As expected, both c_v and m_v in Figure 9 for the unamended soil and the biopolymer-amended samples decreased with applied stress and increased with the void ratio and hydraulic conductivity. Generally, the data fitted well (R² ranging from 0.97 to 0.55) with the trend lines such that the scatter cannot be attributed to variations in the biopolymers. The relatively low correlation coefficient (R² = 0.55) of the c_v–e relationship is attributed to the errors associated with the graphical determination of c_v. Muntohar [62] concluded for applied consolidation stresses higher than 5 kPa, the square root of time method gives accurate c_v values consistent with other common methods such as Feng and Lee [63], Robinson and Allam [64], and Mesri et al. [65].

4. Summary and Conclusions

The main contribution of this research was to understand the flow through and volume change behavior of compacted expansive soils amended with natural biopolymers. The efficacy of natural biopolymers for ameliorating the known geotechnical behavior of a regional expansive soil was investigated. The soil was amended using a 0.5% dosage of cationic chitosan, charge-neutral guar gum, and anionic xanthan gum during compaction. The flow through and volume change properties of the investigated expansive soil were affected as follows:

• The dual porosity (characterized by low air entry due to inter-aggregate pores and high air entry due to the clay matrix) of the soil was healed using chitosan and guar gum but was enhanced by xanthan gum.
• The s-shaped swell–shrink path (comprising structural, normal, and residual stages) of the soil was converted into a j-shaped path (no structural volume change) using chitosan and guar gum but was reverted back to a more pronounced form using xanthan gum.
• The consolidation behavior of the soil was largely unaffected by the addition of biopolymers such that the saturated hydraulic conductivity decreased from 10⁻⁹ m/s to 10⁻¹² m/s under a void ratio decrease from 1.1 to 0.6.
• At a seating stress of 5 kPa, the swelling potential (7.8%) of the soil slightly decreased to 6.9% through the addition of chitosan but was found to increase to 9.4% and 12.2% for guar gum and xanthan gum, respectively.

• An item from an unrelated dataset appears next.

Simulation summary

Calculations on the fluorine-gold pair (F_i–Au_Si) in diamond cubic elemental silicon (space group Fd-3m) (charge -1, spin 1/2, about Cs symmetry, nucleus: Si with 3 Si at 2.32 to 2.36 Å and 1 Au at 2.43 Å, with the most spin) with HSE06 (remark: sensitive to the k-mesh) yield a N↑ − N↓ in the atom's Voronoi cell of 0.270 electrons, a s-projected spin magnetization within the atom's PAW sphere of 0.024 electrons and a local p-channel spin population (PAW-sphere projection) of 0.104 electrons.

With DD-PBE0 on HSE06 geometries, we obtain for interstitial O in 4H-SiC (space group P63mc) (4H polytype, charge +1, spin 1/2, about Cs symmetry, nucleus: Si with 4 C at 1.86 to 1.89 Å, 4.41 Å from the atom with the most spin, mean of 2 alike) a N↑ − N↓ in the atom's Voronoi cell of 0.008 electrons.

The findings of this research indicate that the use of chitosan and guar gum will allow for the compaction of the investigated expansive soil on the dry side of optimum. This will reduce the susceptibility of the expansive clay to swelling and shrinkage by converting the soil from dual-porosity soil into uniform-porosity soil. The added benefit of using these biopolymers will be a decrease in hydraulic conductivity (albeit a minor increase in volume compressibility) and reduced water requirements during compaction on the dry side of optimum.

The observed flow through and volume change behavior of the investigated expansive clay in response to amendment is governed by biopolymer–clay–water interactions. The geotechnical understanding developed in this study provides a baseline and can be extended to other types of expansive clays with known engineering properties. Several factors affecting the physiochemical mechanisms and adsorption rates of biopolymers in active clay particle surfaces should be investigated. Specifically, micro-fabric visualization of particle associations such as bridging and patching can provide a fundamental-level understanding that can be applied more widely.